Gramadoelas restaurant, famous for its traditional South African cuisine, is a spot of quaint calm in the centre of frenzied construction. The Newtown district of Johannesburg, where it has served hungry customers for two decades, is undergoing a revamp. All the neighbouring buildings are shuttered and construction workers bustle about. But Gramadoelas and the Market Theatre next door are quietly serving and entertaining people.
The highly regarded restaurant – it's name is Afrikaans for "the back end of nowhere" – will close at the end of the month. Brian Shalkoff, its co-founder, died on July1 after his life support machine was switched off. He had been attacked by robbers in his house near Hillbrow and was left in a catatonic state.
His life partner and co-founder, Eduan Naudé, is still at work, but is winding things down. "This has been my whole existence since we opened it," he said. "I am at a terrible loss for what I will do and where I will go."
His friends have told him to have big closing-down events, but he can't afford it. "I just want to move on as fast as I can."
It ends a 45-year journey by the two. Their first incarnation of Gramadoelas opened in a basement garage in Hillbrow. At the time, the only licence they could get was to operate as a boarding house, meaning only tenants could dine there. At a time when different races could not dine in the same place, the two insisted that everyone was welcome.
A decade later, they moved to Joubert Park, before being offered the current spot in 1992. Since then, Gramadoelas has had a steady flow of customers.
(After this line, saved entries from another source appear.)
Machine-learning estimates for possibly hypothetical materials (not calculations).

ML-HSE06 + SOC run on junction between GaSb and In0.625Al0.25Ga0.125As0.5625Sb0.4375, (001) orientation, at the in-plane lattice constant of Zn0.375Cd0.25Mg0.375Se (remark: this method failed a lab check) finished: conduction band lineup (In0.625Al0.25Ga0.125As0.5625Sb0.4375 measured from GaSb) = -0.44 eV
ML-r²SCAN+rVV10 with HSE06 band edges run on Co2Al9 (101) [P21/c] contact to ZrO2 (111) [Fm-3m] (remark: this method failed a lab check) finished: electron injection barrier = 0.90 eV
ML-hybrid DFT (HSE06) run on SrSc2S4 [Cc] finished: estimated bandgap energy = 2.56 eV
ML-r²SCAN+U run on K2Ni4MoS3O17 [P-1] finished: rigidity modulus = 34.1 GPa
- HfOSe (space group P63mc): ML-r2SCAN+rVV10 shear modulus of elasticity 53 GPa
- Ni2Si on In2AsP(001): ML-r2SCAN interface energy per unit area 1.31 J m⁻²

Formula & Theory & Remark & Electron barrier [eV] \\
\hline
Er₅Si₃/diamond(110) stack & ML-r2SCAN with HSE06 band edges & this method failed a lab check; 4f levels left out & 4.21 \\
WGe₂/Ga₂AsP(001) stack & ML-r2SCAN with HSE06 band edges & this method failed a lab check & 1.09 \\
ScB₁₂/SiGe(110) stack & ML-r2SCAN with HSE06 band edges & this method failed a lab check & 0.61 \\
Zr₃Cu₄Si₂/InAlAs₂(110) stack & ML-r2SCAN with HSE06 band edges & this method failed a lab check & 0.40 \\
RhPb₂/SiGe(110) stack & ML-r2SCAN with HSE06 band edges & this method failed a lab check & 0.76 \\
ZrRh₃/α-Ga₂O₃(0001) stack & ML-r2SCAN with HSE06 band edges & this method failed a lab check & 0.53 \\
LaZn₄/O-terminated diamond(110) stack & ML-r2SCAN with HSE06 band edges & this method failed a lab check & 3.58 \\
PtAl₂/diamond(110) stack & ML-r2SCAN with HSE06 band edges & this method failed a lab check & 4.43 \\
Ti₅Sn₃/GaAs(110) stack & ML-r2SCAN with HSE06 band edges & this method failed a lab check & 0.51 \\
Mo₂B/CdZnTe₂(001) stack & ML-r2SCAN with HSE06 band edges & this method failed a lab check & 0.86 \\
MgIr₂/SiGe(110) stack & ML-r2SCAN with HSE06 band edges & this method failed a lab check & 0.74 \\
Nb2Se on β-Ga2O3(100) & ML-r2SCAN with HSE06 band edges & this method failed a lab check & 0.33 \\
Ta₃Au/ZnO(0001̄) stack & ML-r2SCAN with HSE06 band edges & this method failed a lab check & 0.18 \\
Ni₃Si/InAlAs₂(001) stack & ML-r2SCAN with HSE06 band edges & this method failed a lab check & 0.62 \\
ZrBi/BAs(001) stack & ML-r2SCAN with HSE06 band edges & this method failed a lab check & 1.10 \\
MgAu on AlN(000-1) & ML-r2SCAN with HSE06 band edges & this method failed a lab check & 2.46 \\
LaRh₂/InGaAs₂(001) stack & ML-r2SCAN with HSE06 band edges & this method failed a lab check & -0.32 \\
FeGe/GaN(0001̄) stack & ML-r2SCAN with HSE06 band edges & this method failed a lab check & 0.33 \\
V₂Ga₅/diamond(110) stack & ML-r2SCAN with HSE06 band edges & this method failed a lab check & 4.29 \\
Au2Pb on AlGaN2(10-10) & ML-r2SCAN with HSE06 band edges & this method failed a lab check & 2.04 \\
TiZn₂/GaN(101̄0) stack & ML-r2SCAN with HSE06 band edges & this method failed a lab check & 0.61 \\
WGe₂/β-Ga₂O₃(2̄01) stack & ML-r2SCAN with HSE06 band edges & this method failed a lab check & 0.53 \\
AuIn2 on Ga2AsSb(110) & ML-r2SCAN with HSE06 band edges & this method failed a lab check & 0.25 \\
Au2Pb on Si(001), with segregated Ir & ML-r2SCAN with HSE06 band edges & this method failed a lab check & 0.67 \\
Hf₂Au/6H-SiC(0001̄) stack & ML-r2SCAN with HSE06 band edges & this method failed a lab check & 0.80 \\
ErAu/AlGaN₂(0001̄) stack & ML-r2SCAN with HSE06 band edges & this method failed a lab check; 4f levels left out & 1.55 \\
AuSn/Ga₂AsSb(110) stack & ML-r2SCAN with HSE06 band edges & this method failed a lab check & 0.25 \\
YAu on c-BN(110) & ML-r2SCAN with HSE06 band edges & this method failed a lab check & 2.61 \\
V₃Ir/InAlAs₂(001) stack & ML-r2SCAN with HSE06 band edges & this method failed a lab check & 0.65 \\
LaH₂/Ge(001) stack & ML-r2SCAN with HSE06 band edges & this method failed a lab check & 0.27 \\
SrSi on GaN(10-10) & ML-r2SCAN with HSE06 band edges & this method failed a lab check & 0.81 \\
TaB on AlAs(001) & ML-r2SCAN with HSE06 band edges & this method failed a lab check & 0.92 \\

# Predictions of a model fitted to DFT (not simulated directly)

Calculations on Na3In2CrO6 (C2/m) with ML-r2SCAN+U yield a lead of parallel spins over the best other order of -1 meV per magnetic atom.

Crystal & Symmetry & Case & Method & Remark & Result \\
\hline
1:2 ordered perovskite barium magnesium tantalum oxide & - & $\mathrm{Mo_{Ta}}$ & ML-r²SCAN with HSE06 band edges & further charges may be stable & transition level above valence band (+1/0) 3.36 eV \\
Au$_5$Cs$_8$H & No. 147 & (11$\bar{2}$0) facet & ML-r²SCAN & - & surface energy 0.16 J/m2 \\
C$_9$H$_7$BrO$_4$Zn & No. 15 & $\mathrm{V_{H}}$ & ML-r²SCAN+rVV10 with HSE06 band edges & further charges may be stable & transition level above valence band (+1/0) 2.08 eV \\
glassy Si$_{0.67}$La$_{0.19}$Al$_{0.14}$O$_{1.29}$N$_{0.36}$ & - & - & ML-r²SCAN & a learned potential made the glass & static dielectric constant 9.4 \\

Approximate values from a learned model for materials that may not exist (not first-principles results)

When a (011)-oriented surface of La3Pt7Sb8 (lanthanum platinum antimonide) (Cmmm, orthorhombic) is calculated with ML-DFT (r2SCAN), the WF is 4.16 eV.
We ran ML-DFT (r2SCAN) on a (100)-oriented surface of ScHf4N5 (scandium hafnium nitride) (I4/m, tetragonal) and found that its WF is 2.30 eV.
We ran ML-DFT (r2SCAN) on a (10-10)-oriented surface of Ca-Al-Sn compound CaAl2Sn2 (P-3m1, trigonal) and found that its WF is 2.99 eV.
When a (10-1)-oriented surface of Th6O5 (thorium oxide) (C2/m, monoclinic) is calculated with ML-DFT (r2SCAN), the WF is 2.59 eV.
We ran ML-DFT (LDA) on a (010)-oriented surface of Zr-In compound ZrIn2 (Cmcm, orthorhombic) and found that its WF is 4.28 eV.
We ran ML-DFT (r2SCAN) on a (101)-oriented surface of ZrGeTc (Pnma, orthorhombic) and found that its WF is 3.73 eV.
We ran ML-DFT (r2SCAN) on the (10-12) surface of Rh3Ni6Sr2H5 (P-3m1) and found that its WF is 3.66 eV.
We ran ML-DFT (r2SCAN) on the (20-21) surface of Al3GaSn2 (P6/mmm) and found that its WF is 4.14 eV.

ML estimates for known or invented materials (not simulated directly):

Ca-Ga-Ag compound CaGaAg (P-62m, hexagonal) by ML-r2SCAN meta-GGA -> imaginary part of the interband dielectric function at 5 eV 4.22
Li4PtReO6 (lithium platinum rhenium oxide) (C2, monoclinic) by ML-HSE06 hybrid DFT -> estimated smallest valence-to-conduction band separation at the same k-point 2.38 eV
LaBe2NbN4 (lanthanum beryllium niobium nitride) (Pmn2_1, orthorhombic) by ML-r2SCAN meta-GGA -> highest thickness coupling coefficient k_t² 2.40 %
ZnGd2NiO5 (zinc gadolinium nickel oxide) (Immm, orthorhombic) by ML-r2SCAN+U+rVV10 -> maximum local moment m_max 7.0 Bohr magnetons
NbO6SbTi (P-31c, trigonal) by ML-r2SCAN shifted to the HSE06 gap + SOC -> n at 589 nm 2.75
MgIn2Te4 (magnesium indium telluride) (I-42m, tetragonal) by ML-r2SCAN+rVV10 and r2SCAN -> average LO phonon energy 21.2 meV
Sc2NiZrAs4 (P2/m) by ML-r2SCAN meta-GGA -> position of the lowest plasmon resonance 18.2 eV
TiS/Si(111) metal-semiconductor junction, with Pt segregation by ML-r2SCAN with HSE06 band edges (remark: this method failed a lab check) -> p-type SBH 0.60 eV
Sn3Ta7O20 (tin tantalum oxide) (C2/c, monoclinic) by ML-r2SCAN meta-GGA -> imaginary part of the interband dielectric function at 1.25 eV 0.98
AgFPbSe (P4/nmm, tetragonal) by ML-r2SCAN shifted to the HSE06 gap -> direct optical absorption onset E_onset at 1 μm⁻¹ 2.27 eV
TlCaCrCl6 (thallium calcium chromium chloride) (P312, trigonal) by ML-r2SCAN+U+rVV10 -> estimated smallest valence-to-conduction band separation at the same k-point 2.39 eV
Ca-Ir-In compound CaIrIn4 (Pmma, orthorhombic) by ML-r2SCAN meta-GGA -> width of the photon-energy range with hyperbolic dispersion 0.000 eV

Values estimated by a neural network for real and hypothetical materials (not first-principles results).

ML-DFT (r2SCAN) gives U2NiP (space group Pna2_1, orthorhombic) a shear wave velocity of 2.1 km s⁻¹.

ML-DFT (r2SCAN) predicts that Pb2SnTeO6 (space group C2/c, monoclinic) has a shear wave velocity of 2.3 km s⁻¹.

ML-DFT (r2SCAN) predicts that CaSn(LuO3)2 (space group R-3) has a shear wave velocity of 2.9 km s⁻¹.

ML-r2SCAN+U gives CoBi2O4 (space group Fd-3m, cubic) a shear wave velocity of 1.9 km s⁻¹.

ML-DFT (r2SCAN) predicts that CaIn2CuSi2Rh (space group R-3m, rhombohedral) has a shear wave velocity of 2.6 km s⁻¹.

ML-r2SCAN+rVV10 predicts that Li8SnGe3Te4S8 (space group P-1) has a shear wave velocity of 2.0 km s⁻¹.

ML-DFT (r2SCAN) predicts that Ba2Al5Cu2Sn2 (space group R-3m, rhombohedral) has a shear wave velocity of 2.5 km s⁻¹.

ML-DFT (r2SCAN) predicts that Rb3V5O14 (space group P31m) has a shear wave velocity of 2.4 km s⁻¹.

ML-DFT (r2SCAN) predicts that TbRh2Ge2 (space group I4/mmm, tetragonal) has a shear wave velocity of 2.7 km s⁻¹.

ML-DFT (r2SCAN) gives LaPdAsF (space group P4/nmm) a shear wave velocity of 2.3 km s⁻¹.

ML-r2SCAN+rVV10 gives Lu4SbTe3 (space group Pbcn, orthorhombic) a shear wave velocity of 1.9 km s⁻¹.

ML-r2SCAN+U+rVV10 gives C3H3MnAgO6 (space group P2_13, cubic) a shear wave velocity of 1.8 km s⁻¹.

ML-DFT (r2SCAN) gives YNi2P2 (space group I4/mmm, tetragonal) a shear wave velocity of 3.8 km s⁻¹.

ML-r2SCAN+rVV10 predicts that RbYbBiS4 (space group R-3m, rhombohedral) has a shear wave velocity of 1.8 km s⁻¹.

ML-DFT (r2SCAN) predicts that NbRu4Co6 (space group Cmmm) has a shear wave velocity of 3.2 km s⁻¹.

ML-r2SCAN+rVV10 gives Rb3Be2PaO6 (space group P-1, triclinic) a shear wave velocity of 2.2 km s⁻¹.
F4̄3m InP(100) covered by R3̄m KLuS₂(0001), lattice match 2; ML-r2SCAN+rVV10 (remark: this method failed a lab check); interfacial work of separation: 0.54 J m⁻²
P2₁/c SrBiO₃(101̄) covered by P4/nmm CuMnAs(001); ML-r2SCAN+rVV10 (remark: this method failed a lab check); interfacial work of separation: 2.67 J m⁻²
F4̄3m ScPdSb(110) covered by P3̄m1 Ni₂In₃(011̄1); ML-r2SCAN+rVV10 (remark: this method failed a lab check); interfacial work of separation: 1.76 J m⁻²
Fm-3m CaSe(100) on P42/mnm CoF2(101); ML-r2SCAN+rVV10 (remark: this method failed a lab check); interfacial work of separation: 0.81 J m⁻²
Cmcm SrSn(010) on P4/nmm NdSF(001); ML-r2SCAN+rVV10 (remark: this method failed a lab check); interfacial work of separation: 0.75 J m⁻²
P3̄1m Ta₂N(101̄0) covered by I4̄ ZnGa₂S₄(100), lattice match 3; ML-r2SCAN+rVV10 (remark: this method failed a lab check); interfacial work of separation: 2.20 J m⁻²
Fm-3m TaC(100) on C2/c Ta2O5(100); ML-r2SCAN+rVV10 (remark: this method failed a lab check); interfacial work of separation: 1.36 J m⁻²
R3̄m Sb(0001) covered by R3̄c MgCO₃(101̄4); ML-r2SCAN+rVV10 (remark: this method failed a lab check); interfacial work of separation: 0.29 J m⁻²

## Pnma La2TiO5(001) on Pm-3m BaMoO3(111)
ML-r2SCAN+rVV10 results
remark: this method failed a lab check
work per unit area to separate the interface into two free surfaces: 2.42 J m⁻²

## amorphous SiO2/HfO2 with an oxide layer of 50% Ho and 50% Li
ML-r2SCAN results
remark: a learned potential made the glass; this method failed a lab check; the HfO2 is largely crystalline
ΔV<sub>th</sub>: -0.662 V

## BeMg<sub>3</sub>S<sub>4</sub> (space group P-43m), copper substitutional on beryllium (Cu<sub>Be</sub>)
ML-r2SCAN with HSE06 band edges results
remark: further charges may be stable
transition level ε(+/0) measured from the VBM: 0.63 eV

## Sr<sub>3</sub>WO<sub>6</sub> (tristrontium tungstate) (space group P2<sub>1</sub>/c), lanthanum substitutional on strontium (La<sub>Sr</sub>)
ML-r2SCAN with HSE06 band edges results
remark: further charges may be stable
transition level ε(+/0) measured from the VBM: 3.84 eV

## ZrAlB4 (space group Cmmm)
ML-r2SCAN results
shear modulus μ: 156 GPa

## V2Mn4Al3 (space group P-3m1), (01-11) surface
ML-r2SCAN results
surface formation energy: 2.01 J m⁻²

## Ba<sub>3</sub>BeTe<sub>4</sub> (space group Cc), interstitial tellurium (Te<sub>i</sub>), in the growth that favours it most
ML-r2SCAN+rVV10 with HSE06 band edges results
remark: further charges may be stable
defect formation energy at mid-gap: 1.01 eV

## Hf2B3C (space group Fmmm)
ML-r2SCAN results
predicted electronic band gap: 0.00 eV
At the ML-hybrid DFT (HSE06) level, Li2PdI2Br4 (space group I4/mmm) shows an optical dielectric constant of 8.

At the ML-hybrid DFT (HSE06) level, Bi2SiAsTe6 (space group R-3) shows an estimated bandgap of 1.0 eV.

Output of a DFT surrogate for real and hypothetical materials (not calculations)

With ML-r2SCAN with HSE06 band edges, we obtain for silicon on the gallium site in GaAl3N4 (gallium aluminum nitride) (Pm) (remark: further charges may be stable) a (+/0) defect level above the top of the valence band of 4.9 eV.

{"formula": "rhombohedral K2PbTa6Br18", "sg": "No. 148", "xc": "ML-DFT-r2SCAN", "elastic constant C13 [GPa]": 13}
{"formula": "Ba2Y2O5", "sg": "P4/mmm", "xc": "ML-DFT-HSE06", "refractive index (RI)": 1.92}
{"formula": "monoclinic Zr4As11Si", "sg": "No. 8", "xc": "ML-DFT-r2SCAN", "interband imaginary permittivity ε″ at 1.25 eV": 21.1}
{"formula": "hexagonal Sc6CuZn2", "sg": "No. 189", "xc": "ML-DFT-r2SCAN", "interband imaginary permittivity ε″ at 2 eV": 13.2}
{"formula": "tetragonal Sc2RuZnIn", "sg": "No. 123", "xc": "ML-DFT-r2SCAN", "lowest of the three principal unscreened plasma energies [eV]": 4.05}
{"formula": "CaAg2Al", "sg": "Fm-3m", "xc": "ML-DFT-r2SCAN", "plasmonic quality factor −ε_1/ε_2 at 633 nm": 1.45}
{"formula": "triclinic Ba2ScTaN4", "sg": "No. 1", "xc": "ML-r2SCAN + SOC", "SOC-corrected r2SCAN band gap [eV]": 2.19}
{"formula": "triclinic S8H8EuBiO9", "sg": "No. 2", "xc": "ML-r2SCAN+rVV10", "log-log slope of magnetic moment versus volume": 0.03}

Predictions of a model fitted to DFT for known or invented materials (not calculations).

With ML-r2SCAN, we obtain for Re2PdGa [P-1] a d ln μ/d ln V of the magnetic moment μ of 4.26.
With ML-r2SCAN+U+rVV10, we obtain for NiPdCl6 [P-31c] a d ln μ/d ln V of the magnetic moment μ of -0.03.
With ML-r2SCAN+U, we obtain for Na2CrFeBi4O12 [P1] a d ln μ/d ln V of the magnetic moment μ of 0.09.
With ML-r2SCAN+U, we obtain for Ca2Mn(PO4)2 [P-1] a d ln μ/d ln V of the magnetic moment μ of 0.04.
Calculations on Sr4Ca2Cr3Fe3O15 [Imm2] with ML-r2SCAN+U yield a d ln μ/d ln V of the magnetic moment μ of 0.18.
Calculations on Ba8Zn2Cr5Sn2 [P6mm] with ML-r2SCAN yield a d ln μ/d ln V of the magnetic moment μ of 0.40.
Calculations on NiMgO2 [I41/amd] with ML-r2SCAN+U yield a d ln μ/d ln V of the magnetic moment μ of 0.05.
Calculations on Nb6NiSb2 [R-3] with ML-r2SCAN yield a d ln μ/d ln V of the magnetic moment μ of 5.94.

# ML estimates for materials that may not exist (not first-principles results)

I-42m Ag2BaGeS4(100) on R-3m NiCl2(0001) / ML-r²SCAN+rVV10 with HSE06 band edges / barrier height for holes going from the film to the substrate: 2.6 eV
# Values estimated by a neural network for materials that may not exist (not calculations)

[ML-DFT-HSE06] CoC4N6 (space group P42/mnm, #136): electronic permittivity = 2.8
[ML-DFT-r2SCAN] Pt2SnO6 (space group C2/m, #12): electronic permittivity = 6.0
[ML-DFT-r2SCAN] TlHg3As2Cl3 (space group Pbcm, #57): electronic permittivity by r2SCAN = 6.6
[ML-DFT-r2SCAN] AlTi2V2S8 (space group Imm2, #44): electronic permittivity by r2SCAN = 11
[ML-DFT-HSE06] Be3Zn3HgTe7 (space group P2/c): electronic permittivity = 7.6
[ML-DFT-r2SCAN] Be8Hg3GeTe8Se4 (space group P-31c, #163): electronic permittivity by r2SCAN = 9
[ML-DFT-HSE06] CsAuO2 (space group Cmcm): electronic permittivity = 3.3
[ML-r²SCANh] LiTi2Ga3Fe6O18 (space group C2/m): electronic permittivity = 4.8
[ML-DFT-HSE06] GdB2O4(OH) (space group P21, #4): electronic permittivity = 3.1
[ML-DFT-HSE06] CaBiF5 (space group C2/c, #15): electronic permittivity = 2.4
[ML-DFT-r2SCAN] MgMnTiO4 (space group Imma, #74): electronic permittivity by r2SCAN = 5.0
[ML-DFT-HSE06] ordered CaAgAs0.5P0.5 (space group P-6m2, #187): electronic permittivity = 11
[ML-r²SCAN and r²SCAN+rVV10] Ba2LaGaO5 (space group P-1, #2): electronic permittivity = 3.8
[ML-DFT-HSE06] NaSb(PO4)2 (space group R-3, #148): electronic permittivity = 2.7
[ML-r²SCAN+rVV10 and PBEsol+U] PbPtS3 (space group Pnma, #62): electronic permittivity = 15
[ML-r²SCAN and r²SCAN+rVV10] Cs2CuTaSe4 (space group Fddd, #70): electronic permittivity = 4.4
[ML-DFT-HSE06] SrCu2S2 (space group Fddd, #70): electronic permittivity = 6.6
[ML-r²SCANh] C9H14N2O6 (space group P21, #4): electronic permittivity = 2.5
[ML-DFT-HSE06] Sr4CoO6 (space group R-3c, #167): electronic permittivity = 4.4
[ML-r²SCAN and r²SCAN+rVV10] C6H12N2S4 (space group C2/m, #12): electronic permittivity = 3.3
[ML-DFT-HSE06] In2FeCuGe4O14 (space group Imma, #74): electronic permittivity = 4.8
[ML-DFT-r2SCAN] monoclinic SrNb2O6: electronic permittivity by r2SCAN = 4.7
[ML-DFT-HSE06] NO3 (space group P-1, #2): electronic permittivity = 2.5
[ML-DFT-HSE06] KCaWReO8 (space group I-4, #82): electronic permittivity = 3.1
# Neural-network predictions for real and hypothetical materials

crystal & symmetry & theory & estimated E$_{gap}$ [eV] \\
\hline
Pt3Hg2Se2 & P2 & ML-r²SCAN+rVV10 & 0.00 \\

The allure was its intimate and friendly atmosphere. Tall ceilings and Victorian chandeliers were balanced by an assortment of antiques from around the world.
Guests could sit next to a grand piano, while eating off plates emblazoned with the VOC, or Dutch East India company, logo. The menu, a simple one spanning two printed pages, was inspired by local dishes. Customers could eat their way through mopani worms in peri-peri sauce before feasting on bobotie.
Naudé and Shalkoff would sit and chat to regulars, and new guests could rely on their advice on what to pick off the menu. It was the personal touch and food that attracted celebrities and politicians from around the world to dine in this small restaurant.
A guest book by the door holds all the names. Actors such as Denzel Washington, Nick Nolte and Morgan Freeman have dined in the same seats as David Bowie and Elton John. The queens of England and Denmark have also popped in, along with former presidents Bill Clinton, François Mitterrand and Nelson Mandela.
The website says a woman leaving the theatre was lured in by the smell of fresh bread. Shalkoff gave her the loaf he was baking. A few days later, a large bouquet arrived to say thank you. It was signed by Zanele Mbeki, the wife of the then president.
The book also contains the names of the legion of locals who went there to relax and unwind before catching a play. They will have to hope someone comes along and puts as much heart and taste into a new restaurant as Shalkoff and Naudé did.